Putin superhero, protesters star in Russian film

11 years ago | Posted in: Entertainment | 651 Views

AFP – Anarchic activists plot provocative stunts and hold pitched battles with riot police in the first Russian blockbuster to show the burgeoning protest movement against Vladimir Putin.

Based on a best-selling novel, the film “Soulless” tells a fast-moving tale about a cynical banker who gets tied up with an idealistic young protester with opposing views on business and politics.

“Can’t you see what’s happening in the country and this world, that everything is leading to a totalitarian regime?” she harangues the hero.

“Do you really do this from conviction or is it just a PR stunt?” he asks with a sneer. “What has this regime done to you?”

The activist group clashes with helmeted and shielded riot police, throwing firebombs across barricades on a cobbled street of designer stores.
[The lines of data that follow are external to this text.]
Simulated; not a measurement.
{"formula": "Sr2Ta2O7", "space_group": "Cmcm", "property": "relaxed structure and formation energy", "method": {"name": "r²SCAN", "program": "dft", "known_error": "On oxides and halides in our tests, it missed measured formation enthalpies by 0.07 eV per atom and volumes by 1% on average. Its competing phases and elements may have used one too. Put on one zero, their energies agreed within 0.13 meV per atom in nine of ten, but about one magnetic run in fifty ended in another state."}, "notes": ["A learned potential took the relaxation's first steps, and DFT finished it. No distortion of lower symmetry was looked for, except any that an order of spins or orbitals brings, so the crystal may be unstable against one.", "The values with spin–orbit coupling rest on a further run, with no atom moved. All the others leave it out.", "The hull is built from a list of measured and predicted phases of these elements, in the same method. Most of those were relaxed by a learned potential and then loosely by DFT, which in a few left the potential's cell as it was.", "In our tests the cohesive energies of 22 transition metals missed by 0.4 eV per atom on average, and a compound carries its elements' errors in proportion.", "A label such as Sr1 counts that element's sites, in the structure's order.", "The formation energy is relative to fcc Sr (ferromagnetic in r²SCAN, unlike the real metal; the moments lower that metal by about 8 meV per Sr atom), bcc Ta and O₂ molecules.", "In a wide-gap oxide of Ti, V, Nb, Ta, Mo or W, the gap in r²SCAN is typically 0 to 15% below the measured edge of absorption, by our tests."], "values": {"formation_energy_eV_per_atom": -3.331, "energy_above_hull_meV_per_atom": 0, "cohesive_energy_eV_per_atom": 6.91, "band_gap_eV": 3.48, "gap_is_direct": true, "least_direct_gap_eV": 3.48, "density_g_per_cm3": 6.99, "volume_Å3_per_atom": 14.01, "magnetic_order": "none", "formation_energy_with_spin_orbit_eV_per_atom": -3.328, "band_gap_with_spin_orbit_eV": 3.43, "least_direct_gap_with_spin_orbit_eV": 3.43, "dimensions_of_bonding": 3, "is_polar": false, "nearest_neighbours_Å": {"Ta–O": 1.86, "Sr–O": 2.49}, "neighbours": {"Sr1": "6 O (4 at 2.49 and 2 at 2.58 Å) [2 more O at 3.35 Å]", "Sr2": "12 O at 2.62 to 2.86 Å [SrO₁₂ cuboctahedron]", "Ta1 and Ta2": "6 O at 1.86 to 2.15 Å [TaO₆ octahedron, uneven bonds, angles 80 to 101°]", "O1": "2 Ta at 2.07 Å (180° apart) and 4 Sr at 2.84 Å", "O2": "2 Ta at 1.99 Å (167° apart) and 3 Sr (1 at 2.74 and 2 at 2.86 Å)", "O3": "2 Ta at 2.00 Å (164° apart) and 1 Sr at 2.62 Å", "O4": "2 Ta at 1.90 and 2.15 Å (169° apart) and 2 Sr at 2.72 Å", "O5": "1 Ta at 1.86 Å and 3 Sr (2 at 2.49 and 1 at 2.58 Å)"}, "shortest_distances_of_other_pairs_Å": {"Sr–Ta": 3.46, "Sr–Sr": 3.96, "Ta–Ta": 3.96}, "lowest_mixture_of_other_formulas": [{"formula": "Sr5Ta4O15", "space_group": "P-3c1", "share_of_atoms": 0.727, "formation_energy_eV_per_atom": -3.329, "structure_is_from": "the Materials Project"}, {"formula": "SrTa2O6", "space_group": "Pnma", "share_of_atoms": 0.273, "formation_energy_eV_per_atom": -3.296, "structure_is_from": "the Materials Project"}], "energy_above_that_mixture_meV_per_atom": -11}, "measured": ["Measured: band gap 4.5 eV.", "Measured: band gap 4.6 eV.", "Measured: band gap 4.6 eV (powder).", "Measured on Sr2Ta2O7 (Cmc21): volume 13.84 Å³/atom (diffraction)."], "structure": {"cell": {"a": 3.958, "b": 27.316, "c": 5.702}, "sites": [["Sr", "4c", 0, 0.2865, 0.25], ["Sr", "4c", 0, 0.5533, 0.25], ["Ta", "4c", 0, 0.1597, 0.25], ["Ta", "4c", 0, 0.945, 0.25], ["O", "4a", 0, 0, 0], ["O", "4c", 0, 0.453, 0.25], ["O", "4c", 0, 0.6493, 0.25], ["O", "8f", 0, 0.0992, 0.0079], ["O", "8f", 0, 0.2063, 0.0119]], "relaxed_in": "r²SCAN", "before_relaxation": {"source": "a calculated one from the Materials Project", "space_group": "Cmcm", "cell": {"a": 3.961, "b": 27.373, "c": 5.711}, "sites": [["Sr", "4c", 0, 0.2863, 0.25], ["Sr", "4c", 0, 0.5532, 0.25], ["Ta", "4c", 0, 0.1595, 0.25], ["Ta", "4c", 0, 0.9451, 0.25], ["O", "4a", 0, 0, 0], ["O", "4c", 0, 0.4533, 0.25], ["O", "4c", 0, 0.649, 0.25], ["O", "8f", 0, 0.0991, 0.0081], ["O", "8f", 0, 0.2062, 0.0117]]}}, "notes_on_the_results": {"notes": ["Through its 6 O, Sr1 shares edges with 6 Sr and 1 Ta, and corners with 4 Ta. Through its 12 O, Sr2 shares faces with 4 Sr and 8 Ta, and corners with 6 Sr. Through its 6 O, Ta1 shares faces with 2 Sr, an edge with 1 Sr, and corners with 4 Sr and 4 Ta (Ta–O–Ta 164 to 169°). Through its 6 O, Ta2 shares faces with 6 Sr, and corners with 6 Ta (Ta–O–Ta 167 to 180°).", "Another structure of this formula, one from the Materials Project in space group Cmc2_1, is level with the crystal, and has nearly the same volume.", "The relaxed crystal is itself among the listed phases, one from the Materials Project, and the Materials Project or the COD lists a sample in its space group.", "No moments survive from a start with parallel spins.", "The band gap is direct, at Γ."]}, "run_times": {"relaxation_and_ground_state": ["r²SCAN single point, 3 runs (22 atoms): from 6 s (20 k-points) to 79 s (160 k-points) on 4 vCPUs (AMD EPYC), summing to 98 s.", "r²SCAN relaxation (22 atoms, 40 k-points, 7 steps): 11 s on 16 vCPUs (AMD EPYC).", "r²SCAN single point with band energies, 2 runs (22 atoms, 40 k-points): 20 s (bands at 62 k-points) and 28 s (bands at 16 k-points) on 4 vCPUs.", "r²SCAN+SOC single point with band energies (22 atoms, 20 k-points, bands at 10 k-points): 26 s on 4 vCPUs (AMD EPYC 9R45).", "Together these used 14 vCPU-minutes."]}}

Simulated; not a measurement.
{"formula": "Na4ZnU3N8", "space_group": "R-3m", "property": "refractive index and optical absorption", "method": {"name": "r²SCAN by independent particles, moved to HSE06's gap, without excitons, local fields, phonons or spin–orbit coupling", "program": "dft", "known_error": "In our tests on 54 crystals with direct gaps over 1.2 eV, it missed the refractive index measured below the gap by 3% on average, while Abbe numbers were about a quarter too high, and absorption near the edge was often only half the measured."}, "notes": ["The onsets share the error of HSE06's gap. In our three tests on gaps that end in an empty f level, HSE06 without spin–orbit coupling lay 0 to 1.1 eV above the measured optical gap.", "Coordinates of k are in the reciprocal axes of the conventional cell.", "The remaining notes are on the crystal's structure and ground state.", "One of its competing phases is an azide, and r²SCAN makes azides too stable beside N₂. So an azide can seem stable though the real one would release energy by giving off N₂.", "In our tests against measurement, r²SCAN bound U₂N₃ too strongly, by 0.12 to 0.15 eV per atom, though it had UN's formation energy right.", "The gap in r²SCAN is typically 20 to 30% too narrow, by our tests.", "With spin–orbit coupling a gap in r²SCAN is usually too narrow, so it needn't be nearer the real one than the gap without."], "caution": "Some of these results are doubtful; see the notes after them.", "structure": {"cell": {"a": 6.828, "c": 16.723}, "sites": [["Na", "3a", 0, 0, 0], ["Na", "9e", 0.5, 0, 0], ["Zn", "3b", 0, 0, 0.5], ["U", "9d", 0.5, 0, 0.5], ["N", "6c", 0, 0, 0.2298], ["N", "18h", 0.1537, 0.8463, 0.1043]], "relaxed_in": "r²SCAN", "starting_structure": "a calculated one from the Alexandria database"}, "values": {"refractive_index_at_long_wavelengths": 2.55, "electronic_permittivity": 6.51, "refractive_index_at_589_nm": 2.75, "refractive_index_at_589_nm_by_polarisation": {"across c": 2.95, "along c": 2.29}, "birefringence_at_long_wavelengths": 0.53, "birefringence_at_589_nm": 0.659, "abbe_number": null, "onset_of_direct_absorption_at_1_per_μm_eV": 2.62, "onset_above_band_gap_eV": 0.2, "onset_of_direct_absorption_at_10_per_μm_eV": 3.25, "direct_absorption_at_589_nm_per_μm": 0, "efficiency_of_an_ideal_solar_cell_0.5_μm_thick_by_direct_absorption_percent": 9.3}, "ground_state": {"method": "r²SCAN", "program": "dft", "energy_above_hull_meV_per_atom": 30, "magnetic_order": "none"}, "notes_on_the_results": {"notes": ["Every transition is moved up by 1.16 eV, which makes the least direct gap 2.58 eV, as in HSE06. The band gap in HSE06 is 2.42 eV, and without phonons nothing is absorbed between the two. The calculated cell is nearly 4 copies of a smaller one, whose bands it folds together, so the least direct gap here may be an indirect gap of that smaller cell.", "The transition across r²SCAN's least direct gap, at the zone-boundary point k = (0, 0.5, 1) in this cell's folded zone, is forbidden or nearly so: its Kane energy 2|p|²/m is under 0.01 eV. No transition at that point up to 3.0 eV higher has a mean Kane energy of 1 eV.", "Some polarisation reaches 1 per μm at 2.61 eV, and at 2.89 eV all of them do, a spread of 0.28 eV. By axis, it is first reached at 2.61 eV across c and 2.89 eV along c.", "Up to 10 eV, the mean ε₂, smoothed by 0.1 eV, has peaks of 6.0 at 3.7 eV, 7.9 at 4.4 eV, 8.3 at 6.4 eV and 5.8 at 9.0 eV.", "The mean index rises by 0.2353 from 656 to 486 nm, for an Abbe number of 7.4, which doesn't count, since the crystal absorbs at or near those wavelengths.", "Sunlight (AM1.5G) offers 7.2 mA/cm² above the band gap of 2.42 eV, of which a film 500 nm thick on a mirror, with no reflection at its front, absorbs 4.8 by direct transitions. With only the radiative loss of a perfect absorber with that gap, a film's efficiency would be 9.3%.", "With an empty 5f shell, the real absorption can begin far under HSE06's gap. UO₃'s begins about 1 eV under it (Wei et al., Chem. Sci. 16, 6744, 2025), and uranyl salts absorb from 2.5 eV (Skrodzki et al., Sci. Rep. 8, 11629, 2018), though our HSE06 gives UO₂F₂ a gap of 5.0 eV. If p, d or f levels of uranium form a band edge, spin–orbit coupling mixes them, which can brighten a weak or forbidden transition, though not one that parity forbids, and can shrink the spread between polarisations. r²SCAN misplaces the f levels of uranium, so the transitions from or to them are unreliable.", "Spin–orbit coupling, which is left out, narrows the band gap by 0.30 eV, and may move the onsets by as much."]}, "run_times": {"this_property": ["HSE06 single point (16 atoms, 4×4×4 k-mesh): 40 s on 16 vCPUs (Intel Xeon).", "r²SCAN single point with independent-particle optics (16 atoms, 4×4×4 k-mesh, 150 bands, k·p interpolation between the k-points): 78 s on 4 vCPUs (AMD EPYC).", "r²SCAN single point with independent-particle optics (16 atoms, 4×4×4 k-mesh, 1 k-point for the optics, 57 empty bands): 17 s on 4 vCPUs (AMD EPYC).", "Together these used 17 vCPU-minutes."]}}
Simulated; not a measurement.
{"formula": "Bi4O7", "space_group": "P-1", "property": "Seebeck coefficient against doping and temperature", "of": {"carriers": "electrons"}, "method": {"name": "Boltzmann equation at a constant relaxation time, on HSE06's bands with spin–orbit coupling, as our own script fitted them to its levels and r²SCAN's", "program": "The DFT code and BoltzTraP2 26.3.1"}, "notes": ["BoltzTraP2 interpolated the bands from 340 k-points that symmetry leaves distinct, and misses further points near the edges by about 1 meV.", "Each mass is that of one parabolic band with as many electrons and the same conductivity or Seebeck coefficient.", "The values without an axis are for grains of all orientations side by side. In so low a symmetry the axes are the conductivity's principal ones, which are found anew at each doping and temperature.", "While one sign of carrier conducts, the coefficient depends on how the relaxation time changes with energy, and not on its length. The second set of values has scattering in proportion to the density of states, which in doped crystals missed measurements by more, nearly always falling short, and sometimes had the wrong sign.", "The highest power factor is sought among the dopings of 10¹⁷ to 10²¹ per cm³ that give the coefficient the carriers' own sign, and leave the Fermi level within 0.5 eV of the gap.", "Doping only moves the Fermi level in the static crystal's bands, which is crude at 10²¹ per cm³. Phonon drag and polarons are left out, and whether the crystal can be so doped or so heated isn't calculated.", "The remaining notes are on the crystal's structure and ground state.", "The gap in r²SCAN is typically 20 to 30% too narrow, by our tests."], "caution": "Some of these results are doubtful; see the notes after them.", "structure": {"cell": {"a": 6.768, "b": 7.008, "c": 7.817, "alpha": 72.69, "beta": 88.8, "gamma": 76.67}, "sites": [["Bi", "1a", 0, 0, 0], ["Bi", "1b", 0, 0, 0.5], ["Bi", "2i", 0.2631, 0.4889, 0.3807], ["Bi", "2i", 0.2739, 0.5193, 0.875], ["Bi", "2i", 0.4837, 0.0065, 0.7586], ["O", "2i", 0.1113, 0.9113, 0.7733], ["O", "2i", 0.1017, 0.6817, 0.535], ["O", "2i", 0.1063, 0.6836, 0.1304], ["O", "2i", 0.2861, 0.0463, 0.4372], ["O", "2i", 0.2844, 0.068, 0.0234], ["O", "2i", 0.4758, 0.3759, 0.6907], ["O", "2i", 0.4739, 0.3387, 0.132]], "relaxed_in": "r²SCAN", "starting_structure": "a measured one from the Crystallography Open Database"}, "values": {"net_doping_per_cm3": [1e+18, 1e+19, 1e+20, 1e+21], "seebeck_coefficient_microvolt_per_K": {"300 K": [-535, -337, -150, -32], "600 K": [-614, -416, -222, -62], "900 K": [-659, -461, -265, -86]}, "seebeck_coefficient_with_scattering_by_density_of_states_microvolt_per_K": {"300 K": [-497, -300, -116, 18], "600 K": [-567, -369, -174, 0], "900 K": [-609, -411, -214, -29]}, "seebeck_coefficient_by_axis_microvolt_per_K": {"best conducting": {"300 K": [-530, -332, -145, -28], "600 K": [-608, -410, -216, -58], "900 K": [-655, -456, -261, -84]}, "second": {"300 K": [-534, -336, -148, -29], "600 K": [-609, -411, -216, -59], "900 K": [-651, -453, -257, -83]}, "third": {"300 K": [-561, -363, -170, -44], "600 K": [-642, -444, -248, -74], "900 K": [-686, -487, -290, -93]}}, "conductivity_over_relaxation_time_1e18_per_ohm_m_s": {"300 K": [0.024, 0.24, 2.4, 16], "600 K": [0.022, 0.21, 2.1, 14], "900 K": [0.017, 0.17, 1.7, 11]}, "conductivity_over_relaxation_time_by_axis_1e18_per_ohm_m_s": {"best conducting": {"300 K": [0.042, 0.42, 4.1, 25], "600 K": [0.036, 0.36, 3.4, 21], "900 K": [0.028, 0.28, 2.7, 18]}, "second": {"300 K": [0.021, 0.21, 2.0, 13], "600 K": [0.018, 0.18, 1.7, 11], "900 K": [0.014, 0.14, 1.3, 8.8]}, "third": {"300 K": [0.0096, 0.097, 1.1, 10], "600 K": [0.011, 0.11, 1.1, 8.9], "900 K": [0.0096, 0.096, 0.95, 7.5]}}, "fermi_level_above_the_conduction_band_bottom_eV": {"300 K": [-0.1, -0.04, 0.04, 0.23], "600 K": [-0.25, -0.13, 0.0, 0.21], "900 K": [-0.43, -0.25, -0.07, 0.17]}, "conductivity_mass_in_electron_masses": {"300 K": [1.2, 1.2, 1.2, 1.8], "600 K": [1.3, 1.3, 1.4, 2.1], "900 K": [1.6, 1.6, 1.7, 2.5]}, "seebeck_mass_in_electron_masses": {"300 K": [1.4, 1.4, 1.3, 1.1], "600 K": [1.3, 1.3, 1.2, 1.0], "900 K": [1.2, 1.2, 1.2, 1.0]}, "highest_power_factor_over_relaxation_time_1e10_W_per_m_K2_s": {"300 K": 5.4, "600 K": 11, "900 K": 14}, "doping_at_that_power_factor_per_cm3": {"300 K": 1e+20, "600 K": 2e+20, "900 K": 3e+20}, "seebeck_coefficient_at_that_power_factor_microvolt_per_K": {"300 K": -152, "600 K": -167, "900 K": -180}, "gap_of_these_bands_eV": 2.14}, "ground_state": {"method": "r²SCAN", "program": "dft", "energy_above_hull_meV_per_atom": 0, "magnetic_order": "none"}, "notes_on_the_results": {"notes": ["The bands are r²SCAN's, corrected by a fit to HSE06's own levels at 37 k-points. Near the edges the fit misses a point that is left out of it by about 8 meV, on average.", "The bands have a gap of 2.14 eV, against a gap of 1.49 eV in r²SCAN with spin–orbit coupling.", "Within 0.3 eV of their bottom, the conduction bands have minima at the zone-boundary point k = (0.5, 0.5, 0) (one valley). Here k is in the reciprocal axes of the conventional cell. Near the valence band's top the fit misses one of HSE06's own levels by 27 meV. Valleys with a barrier of under 15 meV between them count as one."], "on_the_method": {"known_error": "In our only tests with gaps over 1 eV in r²SCAN, on three oxides and TiCoSb, whose gaps reach 2.2 eV, it fell short of all 14 measured coefficients, typically by a third."}}, "run_times": {"this_property": ["r²SCAN+SOC single point with band energies, 8 runs (22 atoms, 36 k-points): from 21 s (bands at 7 k-points) to 94 s (bands at 66 k-points) on 16 vCPUs, summing to 7.1 min.", "Gaussian-process model of a hybrid's correction to the bands, 3 runs: 2 s each on 4 vCPUs (AMD EPYC), summing to 6 s.", "HSE06+SOC single point with band energies, 4 runs (22 atoms, 12 k-points, light settings): from 88 s (bands at 6 k-points) to 2.2 min (bands at 9 k-points) on 32 vCPUs (AMD EPYC), summing to 7.5 min.", "BoltzTraP2, band interpolation and Boltzmann transport (22 atoms, 7 bands, 340 irreducible k-points): 7 s on 4 vCPUs (AMD EPYC).", "BoltzTraP2, band interpolation and search for valleys (22 atoms, 7 bands, 340 irreducible k-points): 4 s on 4 vCPUs (AMD EPYC).", "Together these used 5.9 vCPU-hours."]}}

But the film, which goes on general release on Thursday, is not an independent production from outside the cinema establishment.

It was partly financed by the Kremlin, via the government’s Cinema Fund to promote patriotic films. And its cast includes a popular actress who has since become a lawmaker, Maria Kozhevnikova, for the ruling United Russia party.

The film draws explicit parallels with the radical activist art group Voina (War), one of the most controversial movements to appear in Russia in recent years and closely affiliated with the punk female rock group Pussy Riot.

The activists portrayed in the film use lasers to project a giant dollar sign and obscene symbols onto a skyscraper in Moscow’s business district before fleeing from police.

The real Voina projected a skull and crossbones onto Putin’s White House office with lasers in 2008, when they also painted a giant penis on a lifting bridge in Saint Petersburg outside the local security headquarters.

One of the producers, the highly influential film figure Fyodor Bondarchuk, surprised many by signing an open letter urging the release of the three Pussy Riot members, before they were sentenced to two years in prison for performing in a cathedral.

However, the film was made last year before the group rose to prominence.

“It just reflects some realities of today, and that’s natural for a picture that tries to be some kind of cross-section of society,” director Roman Prygunov said ahead of the premiere. “There’s nothing surprising here.”

The author of the original 2006 bestseller, Sergei Minayev, said the protest theme had been strengthened for the film.

“The film addresses the current day much more than the book, because there are rallies, there are lefties and there are protests. There are all the elements of the present day,” he said.

“It is undoubtedly more of a mirror on the present day.”

A cast of unattractive characters includes cocaine-snorting Max, played by Danila Kozlovsky, who lives in a penthouse and pushes a dubious scheme to invest in an unbuilt luxury complex called “Millionaires’ Paradise.”

He falls for bohemian student activist Yulia, played by Maria Andreyeva, who spots a potential ally.

“He’s going to finance our protests,” she tells the group’s leader, who opposes the idea, dismissing Max as “office plankton” — a corporate drone.

In turn, Max sneers at their stunts.

“You need to stop doing this kids’ stuff and go out on the barricades. Revolutions need martyrs, not idiots,” he jeers.

The portrayal of protesters is largely negative, presenting them as being unclear about their aims and too willing to use violence. In one scene they set fire to a riot policeman’s uniform.

While the film does not make it explicit that the protests are against Putin, in its most surreal moment, Max hallucinates after smoking drugs and sees a vision of Putin flying across the sky in a black superhero outfit.

The audience at the premiere laughed and clapped as “Putin” solemnly tells Max that he flies around at night saving people, then urges him to ditch the drugs.

The episode seemed particularly apposite given that Putin has lately been airborne for real, flying a microlight to guide cranes on their migration route last month in a stunt that was derided by his critics.

So far as topicality is concerned, the film’s producer Pyotr Anurov insists they just got lucky.

“It turned out unexpectedly that all the points that are in the film are happening in our time: the protests on the barricades, Vladimir Putin in the role of Superman flying over the country,” he said in one television interview. “I think it has become even more contemporary than if we had filmed it three or four years ago.”